Na's village was chosen as the construction site for the Olympic Park in August 2002. While most villagers found it difficult to leave their homes, Na's 71-year-old father Na Zhong was the first villager to accept government relocation arrangements.

After moving to his new apartment in Beijing's northern suburbs, the father spent several hours traveling on buses back to his former village almost every day to see the construction of the Olympic competition venue progressing.

In March 2004, the father was one of the first selected torchbearers and the oldest for the Athens Olympics torch relay. He completed the 400-meter run, but soon afterward died of a heart attack, meaning he missed the second part of his Olympic ambition, to see the games in Beijing.

Na Heli is bidding to become an Olympic torchbearer for next year, in memory of his father's long-cherished Olympic dream. Even if he does not get the opportunity to eventually run with the Olympic torch, he has still made contributions to the Beijing Olympics in his daily work. Like most of his fellow villagers, he took a job offered by Beijing Xin'ao Group, the developer of the Olympic Park, after losing his farmland to the project. He is now a manager in the company's property management department.

Optimistic about the future use of the Olympic Park as a business and entertainment center after 2008, Na said, "The Olympics will only lift the curtain for a boom in this area."

Ancient city

Beijing, with a recorded history of more than 2,000 years, was built as the national capital for a unified regime in the late 13th century.
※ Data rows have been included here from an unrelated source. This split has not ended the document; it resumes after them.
ML-r2SCAN gives the FeV2As4(20-1) surface (C2/m) a work function of 4.90 eV.
ML-r2SCAN gives K2MgTaGe3O10 (C2) (remark: without LO-TO splitting) a highest zone-center phonon frequency of 875 cm⁻¹.
ML-r2SCAN+rVV10 predicts that LuBiSe2 (R-3m) has a bulk modulus of 53 GPa.
ML-r2SCAN gives the largely disordered AgY/a-HfO2 interface, interfacial oxygen 7 nm⁻² (remark: a learned potential made the glass) a unrelaxed work of separation of 3.96 J/m².
ML-r2SCAN+rVV10 with HSE06 band edges gives the Pd(111)–1L TiS3 interface (remark: this method failed a lab check) an electron barrier of 0.33 eV.
ML-r2SCAN+rVV10 with HSE06 band edges predicts that the Cr(110)–1L SnS2 interface (remark: this method failed a lab check) has an electron barrier of 0.99 eV.
ML-r2SCAN predicts that La2AlZnN (P4/mmm) has a plasma frequency of 3.31 eV.
ML-HSE06 predicts that CdAuF5 (C2/c) has a predicted band gap of 3.92 eV.
ML-r2SCAN gives the (102) surface of YHf2Ta2Ni8Ru2 (P4mm) a surface energy of 2.27 J/m².
ML-r2SCAN+D4 gives LiSiS (R-3m) a predicted band gap of 0.75 eV.
ML-r2SCAN+rVV10 with HSE06 band edges predicts that the cubic ZrO2(110)/K2O(111) interface has a valence offset (film less substrate) of -1.65 eV.
ML-r2SCAN gives a dilute Se solute in Ta (Im-3m) a heat of solution from its element of 0.08 eV.
ML-r2SCAN+rVV10 predicts that amorphous Nb oxynitride with 44% N (remark: a learned potential made the glass) has a density of 4.96 g/cm³.
ML-r2SCAN+rVV10 predicts that bilayer Nb2GeS4 (remark: this method failed a lab check) has a work of separation of 0.350 J/m².
ML-r2SCAN+rVV10 with HSE06 band edges predicts that the Ru(11-20)–1L SnS2 interface (remark: this method failed a lab check) has an electron barrier of 0.73 eV.
ML-PBEsol gives Re3H (R-3c) a bulk modulus of 341 GPa.
ML-r2SCAN gives amorphous Si53Na33Zr14 oxide (remark: a learned potential made the glass) a static dielectric constant of 6.99.
ML-r2SCAN predicts that La2TbSe3F3 (P4/nmm) (temperature: 300 K) has an isotopically pure lattice thermal conductivity of 3.6 W/(m K).
ML-r2SCAN+rVV10 predicts that melt-quenched amorphous TiOxNy (N/(N+O) = 0.93) (remark: a learned potential made the glass) has a formation energy of -1.79 eV/atom.
ML-r2SCAN+U+rVV10 gives Ca(NH3)2Br2 (C2/m) a mean electron effective mass of 0.41 electron masses.
ML-r2SCAN+rVV10 predicts that the Mg(0001)–1L PtTe2 interface has a unrelaxed work of separation of 0.70 J/m².
ML-r2SCAN+U predicts that a (001)-oriented surface of NiFeO(VO4) (Pnma) (from the bulk band edges) has an ionization potential of 6.92 eV.
ML-r2SCAN predicts that the Ba2RuGa3(10-10) surface (P63/mmc) has a surface energy of 0.51 J/m².
ML-HSE06 gives RaV13O18 (P1) a predicted band gap of 1.31 eV.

Today Beijing is one of a few cities in the world that maintains an ancient city layout, with a symmetrical plan on a north-to-south axis.
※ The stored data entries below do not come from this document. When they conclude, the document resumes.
Output of a DFT surrogate for materials that may not exist

We ran ML-r²SCAN+U shifted to the HSE06 gap on Sr2Al2O5 (Pbam) and found that its direct absorption onset at α = 1 μm⁻¹ is 5.27 eV.
When K3Y(AsO4)2 (P21/m) is calculated with ML-r²SCAN shifted to the HSE06 gap, the direct absorption onset at α = 1 μm⁻¹ is 6.42 eV.
We ran ML-r²SCAN+rVV10 shifted to the HSE06 gap on Y3Al2InSe9 (yttrium aluminum indium selenide) (P-1) and found that its direct absorption onset at α = 1 μm⁻¹ is 2.48 eV.
We ran ML-r²SCAN+rVV10 shifted to the HSE06 gap on C12H8N4O (Fdd2) and found that its direct absorption onset at α = 1 μm⁻¹ is 3.92 eV.
We ran ML-r²SCAN+rVV10 shifted to the HSE06 gap on Ag4TiHfTe3S3 (P-1) and found that its direct absorption onset at α = 1 μm⁻¹ is 1.53 eV.
When C9H12Cu2Y8O3 (P-1) is calculated with ML-r²SCAN+rVV10 shifted to the HSE06 gap, the direct absorption onset at α = 1 μm⁻¹ is 2.42 eV.
We ran ML-r²SCAN+rVV10 shifted to the HSE06 gap on (C8H6O4)(C4H4Ge2) (P-1) and found that its direct absorption onset at α = 1 μm⁻¹ is 4.31 eV.
We ran ML-r²SCAN shifted to the HSE06 gap on Cs6MgH8 (Fm-3m) and found that its direct absorption onset at α = 1 μm⁻¹ is 3.42 eV.
When La2NiPdO6 (P21/c) is calculated with ML-r²SCAN+U shifted to the HSE06 gap, the direct absorption onset at α = 1 μm⁻¹ is 2.98 eV.
We ran ML-r²SCAN shifted to the HSE06 gap on SrTiSb2O8 (P-3) and found that its direct absorption onset at α = 1 μm⁻¹ is 4.67 eV.
We ran ML-r²SCAN shifted to the HSE06 gap on RbHf2(AsO4)3 (R-3c) and found that its direct absorption onset at α = 1 μm⁻¹ is 7.02 eV.
We ran ML-r²SCAN+rVV10 shifted to the HSE06 gap on C14H18FeO (C2/c) and found that its direct absorption onset at α = 1 μm⁻¹ is 5.03 eV.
Surrogate-model predictions for materials that may not exist (not calculations)

When ScFeIr (space group Imma) is calculated with ML-r2SCAN, the bulk resistivity × electron mean free path is 14.0 ×10⁻¹⁶ Ω m². When AuPd10AgZr2 (space group P4/mmm, tetragonal) is calculated with ML-r2SCAN, the bulk resistivity × electron mean free path is 16.8 ×10⁻¹⁶ Ω m².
Estimates, from a fitted model

Columns: ML-estimated average volume per atom [Å³]; ML-estimated shear modulus G [GPa]
Nb0.97V0.03 = 18.0 35.2
Na2MoS4 = 24 9.3
Cs2CoNb2H6O8 = 13.2 18.2
Ca2.1Ni0.9As4H20N2O20 = 10.0 17.1
BaTi2PbO6 = 12.7 62
P6Li2Ba4Se3O26 = 14.1 26.3
KBi3Se5 = 30 16.5
TeSe2Br12 = 34 5.7
Al2Te5O16 = 12.7 48.2
RbTa5S13 = 23 18.7
RbLa2I5 (P21/c) = 42 7.9
Cd2EuMgO12V3 = 13.4 40.3
Y0.92Lu0.08MnO3 = 12.1 73
Li6TiMo3O14 = 11.9 32.0
LiGaSnO4 = 10.9 69
Sr2GdO2 (P4/mbm, #127) = 21 37.1
ReSO = 13.8 98
TiOs2PdCl14 = 25 6.9
EuTi6H6N4 = 9.4 89
Ga5B4Rh8 = 12.1 84
Nd4MoIr = 27 20.3
Li2CSNClO4 = 14.4 12.3
Ba2CuCo(P2O7)2 (P1) = 12.9 32.5
EuZnSiSe4 = 26 20.5
K3BO3 = 17.0 13.5
Cs2HgN12 = 19.0 6.9
LaSiCoO5 = 11.9 62
K2GaH2Cl5O = 23 6.8
SmSCl (P4/nmm, #129) = 23 33.5
CsAg3OsC3O3 = 18.5 16.4
Ta4OF11 = 13.0 35.1
V5.7Sb0.3O13 = 12.0 45.3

The axis of the ancient city starts from Yongdingmen in the south and ends at the Bell Tower in the north over a distance of 7.8 km, with the Forbidden City, the imperial palace, as the axle center. The buildings and space along the axis were invariably symmetrical, mapping the fluctuant contours of the city. On this axis was the cream of urban architectural construction and urban planning. Even today, the axis remains the most important cultural vein of the city, presenting a blend of urban sights and natural scenery.

The landscape designers for the Olympic Park, Sasaki Associates and Tianjin Huahui Architecture and Design Company, defeated 86 competitors for the job by combining historical themes with the city's ancient plan. The Olympic Park is an extension to an expansion of the city's north axis made for the 11th Asian Games in 1990.

The two design partners planned a 2.3 km-long boulevard across the Olympic Park, which is geographically an extension of the axis to the north and symbolizes the timeline of Chinese history from 3,000 B.C. to present day. Replicas of China's most recognizable artifacts and architecture from different dynasties in Chinese history will lie along the boulevard according to a historical timeline. A 48-meter high hill will be built at the Olympic Park. People standing on top of the hill will be able to overlook the Bird's Nest, the Forbidden City and Tiananmen Square, which all stand neatly on the city axis.

Top honor

Located at the northern end of the Beijing Olympic Park is a 680-hectare forest park, known as the "city axis leading to nature" by its designers. Fully grown trees will forest about 80 percent of this park.

In May, the design of the forest park, by the Urban Planning and Design Institute of Tsinghua University, grabbed top honor at an international garden design competition in Rome.